Except to keep track of mealtimes, watches were irrelevant; in the summer, this far north of the Arctic Circle, the sun never goes anywhere near the horizon.
And yet Svalbard, though seemingly timeless, is perhaps the closest thing we have to a ticking clock.
As fog enveloped the ship, the feeling on the deck shifted entirely. Not a big fan of heights, I nevertheless harnessed myself to the mast and climbed up for a bird’s-eye view.
I visited the Norwegian archipelago of Svalbard in 2017, having ended up on the M/S Stockholm, a classic ship built in 1953 and refitted in 1998, through sheer luck. (A last-minute cancellation and a chance meeting with a South African dentist somehow got me a closet-size cabin.) I stepped aboard, excited but without any particular expectations.
With a population of around 2,400 people, Longyearbyen is the archipelago’s largest settlement. It is a decidedly quirky place. Named after an American mine owner, John Munro Longyear, the town is home to a mostly dismantled coal-mining industry, a university campus, a global seed bank and a small but thriving tourism industry that’s focused almost exclusively on Svalbard’s natural beauty.
Viewed from the sea, Svalbard seemed to be the very epitome of wilderness: a vast expanse of largely untouched water, ice and islands, free from human habitation and infrastructure, aside from the occasional passing boat. This, of course, was why I was unable to tear myself away from the deck, wolfing down meals and sleeping as little as possible.
I have always been drawn to open spaces — deserts, mountains, grasslands. The sea is categorically different, moving around us even when we try to remain still. Watching ice drift past through thick fog, waterfalls gush down the sides of giant glaciers, or the sky perfectly reflected in suddenly still water, it was hard to shake the feeling that this was somehow both ethereal and eternal.

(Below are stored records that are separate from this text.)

ScInAlN₃ (scandium indium aluminum nitride) in Imm2, -1.5% uniaxial strain along [100], other dimensions held by PBE => computed electronic band gap 1.81 eV
WMo3S4Te4 in Pm by MS2 => computed electronic band gap 0.63 eV
intermetallic Sc₂Nb₂AuCu in Cm by PBE => computed electronic band gap 0.00 eV
VTaLiNaO₆ in R3, +1.2% biaxial strain in the (11-20) plane by PBE => computed electronic band gap 2.20 eV
Ti₂CN in P3m1, -1.2% uniaxial strain along [0001] by PBE => computed electronic band gap 0.00 eV
TaW₂Si₆ (tantalum tungsten silicide) in C222 by optB88-vdW => computed electronic band gap 0.00 eV
Sn₃S₂Se₄, freestanding sheet by LDA => computed electronic band gap 0.79 eV
Sc₂AlN₃ (scandium aluminum nitride) in Immm, -0.5% biaxial strain in the (001) plane by PW91 => computed electronic band gap 0.46 eV
intermetallic TaW₄ in R3̄m by SCAN => computed electronic band gap 0.00 eV
A-type lanthanum oxide by GW (G0W0 from PBE) => computed electronic band gap 5.67 eV; vs measured: band gap = 6.0 eV (indirect, approximate)
TiPbO₂Se in P4/mmm by r2SCAN (remark: doubtful: the gap is so narrow that the bands may be crossed or inverted) => computed electronic band gap 0.06 eV
Sc₅InN₆ (scandium indium nitride) in P2/m by HSEsol => computed electronic band gap 1.47 eV
intermetallic TlGaBi₂ in P4/mmm by rSCAN => computed electronic band gap 0.00 eV
Pt₂Sn₂S₇Se in P3m1 by GLLB-SC => computed electronic band gap 0.95 eV
SnZnO₂ (tin zinc oxide) in P4mm by HSEsol => computed electronic band gap 2.24 eV
wurtzite aluminum nitride, +2% biaxial strain in the (0001) plane, other dimensions held by PBE => computed electronic band gap 3.58 eV; vs measured: unstrained AlN (wurtzite, P63mc): band gap = 6.2 eV (298 K)
LaLuAl₂O₆ (lanthanum lutetium aluminum oxide) in I4̄2m, +1% uniaxial strain along [110] by r²SCAN0+D4 => computed electronic band gap 6.49 eV
CsCl-type nickel monoaluminide, at 2 GPa by PBEsol => computed electronic band gap 0.00 eV; vs measured: NiAl (CsCl structure, Pm-3m) at ambient pressure: band gap = 0 eV (metallic, no gap)
ilmenite lithium niobate, -1.2% biaxial strain in the (0001) plane by HSE06@PBE => computed electronic band gap 5.87 eV; vs measured: unstrained LiNbO3 (R3c): band gap = 4.19 eV (ultraviolet reflectivity)
BaSrTi₂O₆ (BST50) in P4/mmm by PBEsol => computed electronic band gap 1.83 eV; vs measured: Ba0.5Sr0.5TiO3 (alloy, Pm-3m): optical gap = 3.96 eV (film)
Li6CdCl8 in Fm-3m by PBE0 => computed electronic band gap 6.50 eV
Ge₃Si₃N₈ in Imm2 by HSE06@PBE => computed electronic band gap 3.26 eV
MgCd₂Zn₂Te₅ (magnesium cadmium zinc telluride) in C2/m by optB88-vdW => computed electronic band gap 0.00 eV
CsRbMnHgF6 in P4/nmm by r2SCAN => computed electronic band gap 1.24 eV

Unfortunately, climate change all but guarantees an eventual (and probably fairly imminent) collapse of what is, in fact, an exceptionally fragile ecosystem. The 29 national parks and other protected areas that cover two-thirds of the Svalbard archipelago can protect its wild inhabitants from hunting and pollution, but not from increasing water and air temperatures. Every year brings us further news of ever-shrinking glaciers and reduced ice cover — ice upon which the 3,000 polar bears who live in the Svalbard archipelago and Barents Sea depend for their survival.
“The map has been completely redrawn during my time here,” said Fredrik Granath, an author, photographer and expedition leader who has 20 years of experience working on Svalbard. “Routes we used to travel on foot or by snowmobile only 10 years ago are now accessible only by boat. It gets worse every year.”

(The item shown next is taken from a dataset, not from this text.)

DFT results

[rVV10] Pd2TeSeO6 (Cm): V/N = 15.1 Å^3/atom
[HSE06] Mg2Cd2TeSe3 (Cm): crystallographic density Dx = 4.529 g/cc, average nearest-neighbor distance = 2.628 Å, cell length a = 12.30 Å, b = 8.732 Å, length of lattice vector c = 8.713 Å, β (conventional cell) = 90.01 °
[HSE06] LiZrCoPb (P4222): calculated Eg = 0.00 eV
[PBEsol] SnPb4Se5 (R-3m): V/N = 28.0 Å^3/atom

Tourism, as is so often the case, finds itself being simultaneously part of the problem and part of the solution. On the one hand, air travel is a significant contributor to climate change, accounting for about 2.5 percent of global carbon dioxide emissions. (The travel industry as a whole has a footprint estimated between 8 and 11 percent of total greenhouse gases, according to the World Travel & Tourism Council.) Choosing to fly less is undoubtedly important, especially since global airplane emissions of carbon dioxide are expected to triple by 2050.

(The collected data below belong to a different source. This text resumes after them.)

Calculated properties

formula & symmetry & system & method & result \\
\hline
SnGe$_4$O$_5$ & C2/m & - & HSE06 & calculated energy band gap 0.00 eV \\
Ti$_3$NbCoAl$_5$ & P4mm & -3% uniaxial strain along [001], other dimensions held & r2SCAN & mean NN distance 2.683 Å; d$_{min}$(Co–first shell) 2.421 Å; longest Co–X distance (X = first-shell neighbor) 2.424 Å \\
Li4MnVAs3O12 & P1 & - & r2SCAN & Debye characteristic temperature from elastic data 459.8 K \\
TaNbC$_2$ & Pm & - & SCAN & DOS within ~0.4 eV of E$_F$ 0.326 states/eV per atom \\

Simulation summary

1. GaAsSe (Pnma): GLLB-SC calculated GLLB-SC direct–fundamental gap difference 0.00 eV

On the other hand, tourism can be an invaluable conservation asset. In many parts of the world, wild places remain wild in large part because of tourism’s ability to provide jobs and revenue, allowing conservation to compete financially with farming, mining and logging. Though far from perfect, a subset of the travel industry can and does fund research, anti-poaching patrols and community development. It also means that there are people — locals, visitors, journalists — who can bear witness, spread awareness, raise funds and, sometimes, dedicate their lives to a cause that touched them.
“You cannot describe the brutality of what is happening with images or words alone,” Mr. Granath says. “Svalbard is at a tipping point. Some people need to experience it first hand, or this incredibly important story will unfold unseen.”
All of this passed through my mind as the M/S Stockholm continued its journey on the Arctic Ocean. Moments of breathlessness from the overwhelming beauty would be followed by others provoked by grief at the prospect of its disappearance, of a future where healthy polar bear populations and thriving Arctic ecosystems are only memories.
For better or worse, Svalbard’s future will not be decided locally. With persistence and luck, though, continued glimpses into the Arctic world — whether through our own experiences or those of others — will keep chipping away at the resistance to properly safeguard this planet’s remaining wild places.